» **ASSIGNED TASK A**:
Using the court opinion excerpt on Pappas's complaints, answer each question briefly.
(i) What had the plaintiff in Shepard v. Frontier Communications Serv., Inc. failed to establish?
(ii) Which two adjectives did Pappas use in her testimony for Russell's comments about other employees?
(iii) Which motion by the defendant was denied by the trial court in Reed?
» **ASSIGNED TASK B**:
Does each statement agree with the court opinion excerpt on Pappas's complaints? Reply yes or no for each and quote the deciding words exactly.
(i) Pappas has to prove that she was harassed or discriminated against in violation of Title VII.
(ii) According to courts, offensive remarks aimed at other people can add to the overall hostility of a workplace.
(iii) The two sexual comments in Reed were made by customers.

TEXT Block Start

More importantly, Pappas need not establish that she was harassed or discriminated against in violation of Title VII, but only that she had a reasonable, good faith belief that her complaints to Watson Wyatt's managers about Russell's conduct were complaints of harassment. See, e.g., Shepard v. Frontier Communications Serv., Inc., 92 F. Supp. 2d 279, 288-91 (S.D.N.Y. 2000) (finding that the plaintiff had failed to establish a prima facie case of sexual harassment but finding nonetheless that she had held a good faith, reasonable belief that she was complaining about sexual harassment). Pappas testified that she believed that Russell's conduct constituted sexual harassment because she viewed his conduct as being related to a "romantic interest" and as "more than just your boss being professional with you." (Tr. 12/13/06 at 118.) Such a belief is not unreasonable given the interpretations of Title VII set forth in the opinions cited in the preceding paragraph. Pappas also testified that she believed that Russell's comments about other employees were "discriminatory and homophobic." (Id.) This belief was also reasonable since courts have held that offensive remarks and behavior directed at others can contribute to the overall hostility of a working environment. See Whidbee v. Garzarelli Food Specialties, Inc., 223 F.3d 62, 70 n. 9 (2d Cir. 2000) (citing Cruz v. Coach Stores, Inc., 202 F.3d 560, 570 (2d Cir. 2000)).

Therefore, due to the nature of the conduct about which Pappas complained, the jury could reasonably have concluded that Pappas reasonably and in good faith believed that she was engaged in protected activity. See, e.g., Reed, 95 F.3d at 1179-80 (affirming trial court's denial of the defendant's Rule 50 motion and holding that the plaintiff reasonably believed that she was subjected to a hostile work environment on the basis of two sexual comments by male co-workers in conjunction with plaintiff's perception that her male co-workers did not give her credit for her work and treated her as a subordinate).

TEXT Block End
INFORMATION PROVIDED Block Start

{"formula": "MgSnGe2O6", "sg": "R3", "case": "sheet, 3L", "xc": "r2SCAN+rVV10", "remark": "doubtful", "valence band maximum below the vacuum level [eV]": 6.20}
{"formula": "HRhS2", "sg": "Pmn21", "case": "sheet, 1-layer slab", "xc": "r2SCAN+D3(BJ)", "valence band maximum below the vacuum level [eV]": 5.70}
{"formula": "orthorhombic BaSiO3 (001)", "case": "18.7 Å thick film", "xc": "SCAN+rVV10", "valence band maximum below the vacuum level [eV]": 5.19}
{"formula": "In4AlAsSb4", "sg": "Imm2", "case": "(100) surface, 9.0 Å film", "xc": "vdW-DF", "valence band maximum below the vacuum level [eV]": 4.58}
{"formula": "Lu2TlF7", "sg": "Cmmm", "case": "(100) surface, 10.3 Å film", "xc": "DFT-PBEsol", "valence band maximum below the vacuum level [eV]": 7.71}
{"formula": "AsP", "sg": "C2/m", "case": "sheet, 3L", "xc": "DFT-PBEsol", "valence band maximum below the vacuum level [eV]": 4.81}
{"formula": "strontium bismuth bromide (Sr4BiBr5)", "sg": "C2/m", "case": "(010) surface plane, 9.2 Å thick film", "xc": "HISS+SOC", "valence band maximum below the vacuum level [eV]": 3.77}
{"formula": "Pb3Sn2SeTe4 (001)", "sg": "I4/mmm", "case": "15.8 Å thick film", "xc": "DFT-PBEsol", "valence band maximum below the vacuum level [eV]": 3.97}
{"formula": "Ca3SiO4Br2 (010)", "sg": "P-1", "case": "14.6 Å thick film", "xc": "PBEsol+D3", "valence band maximum below the vacuum level [eV]": 5.79}
{"formula": "In3AlAs2Sb2 (11-20)", "sg": "P3m1", "case": "6.6 Å thick film", "xc": "DFT-r2SCAN", "valence band maximum below the vacuum level [eV]": 5.23}
{"formula": "lithium barium tantalum nitride (Li3Ba2TaN4)", "sg": "C2/c", "case": "(001) surface plane, 4.8 Å thick film", "xc": "DFT-PBEsol", "valence band maximum below the vacuum level [eV]": 2.50}
{"formula": "Pb4GeTe5", "sg": "I4", "case": "(110) surface, 14.2 Å film", "xc": "DFT-HSE06", "valence band maximum below the vacuum level [eV]": 4.80}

Calculated properties

At the rigid-ion Morse (force field) level, GeSi2O6 in C222 shows a volume of 14.9 Å³/atom.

Simulation summary

tetragonal Ba4HfAs4 (space group No. 137)
functional: r2SCAN+rVV10
energy above the ground-state hull: 21 meV atom⁻¹
E_coh per atom: 4.44 eV/atom
density: 5.42 g/cc
spin-orbit-corrected formation energy per atom: -1.349 eV/atom

triclinic Tl2CoMnCl6 (space group No. 2)
functional: r2SCAN+U
μ_0M_s: 0.096 T

tetragonal Mg2ZrSn (space group No. 123)
functional: r²SCAN
4d orbital population per Zr atom (occupied states): 3.7
Zr 4d-band center vs. E_F (occupied states): -1.81 eV
5s orbital population per Sn atom (occupied states): 1.5
Sn 5s-band center vs. E_F (occupied states): -8.22 eV
5p orbital population per Sn atom (occupied states): 3.6
Sn 5p-band center vs. E_F (occupied states): -3.18 eV

monoclinic SrZnF4 (space group No. 14)
functional: r²SCAN
magnitude of the Zn quadrupole coupling constant: 3.11 MHz
highest-frequency Zn NQR line: 0.829 MHz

INFORMATION PROVIDED Block End

» **ANSWER BOX A**:
(i) A prima facie case of sexual harassment.
(ii) "discriminatory" and "homophobic"
(iii) The Rule 50 motion.

» **ANSWER BOX B**:
(i) No: "Pappas need not establish that she was harassed or discriminated against in violation of Title VII"
(ii) Yes: "courts have held that offensive remarks and behavior directed at others can contribute to the overall hostility of a working environment"
(iii) No: "two sexual comments by male co-workers"